REQUIRED ACTION: Look over the lines below. Report each one that includes the string "Fermi".

Dataset entries
--------------------------------------------------
Calculated properties

formula, system, method, remark, result, experiment
amorphous Ba0.8Nb0.2O1.3 on Si, -, r2SCAN with hybrid band edges, a learned potential made the glass; this method failed its lab check, ΔEc (barrier for electrons) 1.094 eV; ΔEv (barrier for holes) 2.401 eV, -
P3̄m1 SrMg₂N₂(0001) with a Fm3̄m rhodium(111) overlayer, -, r2SCAN+rVV10, this method failed a lab check: work of separation, W_sep 1.71 J m⁻², -
In0.125Ga0.875P/Al0.75Ga0.25As on AlAs(001), -, HSE06 + SOC, -, barrier height for electrons going from the first layer to the second layer 0.147 eV; barrier height for holes going from the first layer to the second layer 0.119 eV; calculated Eg(first layer) 1.705 eV; calculated Eg(second layer) 1.971 eV, -
Fm3̄m sodium iodide (110) with a P6̄2m Pd₂Ge(101̄1) overlayer, -, r2SCAN+rVV10, this method failed a lab check: work of separation, W_sep 0.74 J m⁻², -
Fm3̄m barium fluoride (111) with a Fm3̄m platinum(111) overlayer, -, r2SCAN+rVV10, -, d_min (film–substrate) 2.19 Å; interfacial dipole 1.05 eV, -
R3̄m nickel bromide (0001) with a P3̄m1 palladium ditelluride (0001) overlayer, -, r2SCAN+rVV10, this method failed a lab check: work of separation, W_sep 0.24 J m⁻², -
Ir(111) on ZrSi(111) (FeB structure), -, r2SCAN+rVV10, -, vertical distance across the interface 1.35 Å, -
4H-SiC–a-Hf₀.₅Zr₀.₅O₁.₇₁N₀.₁₉ interface, -, dielectric-dependent PBE0, a learned potential made the glass, calculated gate dielectric bandgap 4.878 eV, -
cadmium sulfide/Hg₀.₂₅Cd₀.₇₅S heterojunction on Hg₀.₂₅Cd₀.₇₅S(110), -, HSE06 + SOC, -, barrier height for electrons going from the first layer to the second layer -0.314 eV; barrier height for holes going from the first layer to the second layer -0.177 eV; calculated Eg(first layer) 2.099 eV; calculated Eg(second layer) 1.608 eV, -
"a-ZrO₂ with a crystalline W₃MoC₄ metal gate, with 2 O/nm² at the interface", -, r2SCAN with HSE06 band edges, a learned potential made the glass; doubtful, p-type Schottky barrier height 3.358 eV, -
4H-SiC–a-Zr₀.₇Zn₀.₃O₁.₇ interface, -, r2SCAN, a learned potential made the glass, gate insulator density ρ_ins 5.289 g/cm³; ion-clamped dielectric constant of the insulator 4.337, -
F4̄3m silicon carbide (110)/F4̄3m gallium nitride (110) heterojunction, -, r2SCAN+rVV10, this method missed its lab check, barrier height for electrons going from the substrate to the film 0.10 eV, "the interface of SiC with GaN: conduction band offset = 0.62 eV (in size, on 6H-SiC, type-II)"
Pm3̄m ruthenium aluminide (110) with a P4₂/nmc zirconia(100) (distorted by relaxation) overlayer, -, r2SCAN+rVV10, this method missed its lab check, "bulk-crystal DC dielectric constant of the film material in the thickness direction 65.0; optical permittivity ε_opt of the film material (bulk crystal, along the film normal) 5.29", -
As substituting for Si at the TiC(111)/4H-SiC(0001̄) interface, at a coverage of 3.05 × 10¹⁴ atoms cm⁻², HSE06, a nearly equal site gives another shift; an idealized interface; the same calculation in r2SCAN failed its lab check on Si and Ge, "energy cost of moving the impurity from the main interface site to an Si site deep inside the 4H polytype of SiC 0.12 eV; E(X_Si, fourth atomic layer of 4H-SiC) − E(X, main interface site) 0.00 eV; E(X_Si, second atomic layer, 4H-SiC) − E(main interface site) 0.06 eV", -
MoSTe on WSi2N4, -, r2SCAN+rVV10 with HSE06 band edges, -, barrier height for electrons going from the bottom layer to the top layer -0.249 eV, -
Pm3̄m TmIn₃(110) contact on P3̄m1 samarium oxysulfide (011̄1), -, r2SCAN+rVV10 with HSE06 band edges, this method failed a lab check: a barrier's change between two metals on one substrate; 4f levels left out, n-type Schottky barrier height 1.05 eV; p-type Schottky barrier height 2.88 eV, -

Q: What does r2SCAN+D3(BJ) give for GaInSe$_2$ (P$\bar{6}$m2) (+0.8% (0001) biaxial strain)?
A: The mean electron mass is 0.12 m_e.

Task: estimate the r2SCAN meta-GGA result for GaZn$_3$Ni$_3$As (Amm2) (lattice parameters set to Ni$_3$Zn$_3$GaSb values).
Answer: theoretical band gap 0.0 eV

Task: estimate the DFT (PBEsol) result for NiZrSi$_2$ (Pmn2$_1$) (+1% (001) biaxial strain).
Answer: theoretical band gap 0.0 eV

Task: estimate the WC result for rutile GeO$_2$ (P4$_2$/mnm) (-1.6% strain applied along the [100] axis) (remark: without LO-TO splitting).
Answer: top optical phonon 810 cm-1
In the lab, unstrained GeO2 (rutile-type, P42/mnm) shows a highest zone-centre phonon of 873 cm⁻¹ (300 K, micro-Raman spectroscopy).

Task: estimate the r2SCAN+D3(BJ) result for rhombohedral Bi.
Answer: density of states within about 0.4 eV of the Fermi level 0.145 states/eV per atom

Task: estimate the DFT (PBE) result for α-MnS (Fm$\bar{3}$m) (remark: not the ground state; without LO-TO splitting).
Answer: top optical phonon 233 cm-1
Measurements on it find a highest zone-centre phonon of 185 cm⁻¹ (rock salt, infrared reflectance).

Q: What does r2SCAN+SOC give for InPdLu (P$\bar{6}$2m) (+2% (0001) biaxial strain)?
A: The theoretical band gap is 0.0 eV.

Task: estimate the SevenNet-l3i5+D3(BJ) (machine-learned potential) result for GaInPSb (Pmm2) (+1.2% (100) biaxial strain) (remark: without LO-TO splitting).
Answer: top optical phonon 329 cm-1

Q: What does DFT (PBE) give for PtCuAl2 (P4mm)?
A: The theoretical band gap is 0.0 eV.

Q: What does SCAN give for Ga$_4$InP$_5$ (R3m) (under 1 GPa)?
A: The mean electron mass is 0.21 m_e.

Q: What does DFT (PBE) give for Al2Au (I4/mcm) (+2.25% biaxial strain in the (110) plane)?
A: The density of states within about 0.2 eV of the Fermi level is 0.357 states/eV per atom.

Task: estimate the DFT (PBEsol) result for LiSbOSe (R3m) (on the lattice of LiSbOS).
Answer: hole mass (harmonic mean over directions) 0.520 m_e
--------------------------------------------------
SOLUTION FOR THIS PROBLEM:
Answer: density of states within about 0.4 eV of the Fermi level 0.145 states/eV per atom
A: The density of states within about 0.2 eV of the Fermi level is 0.357 states/eV per atom.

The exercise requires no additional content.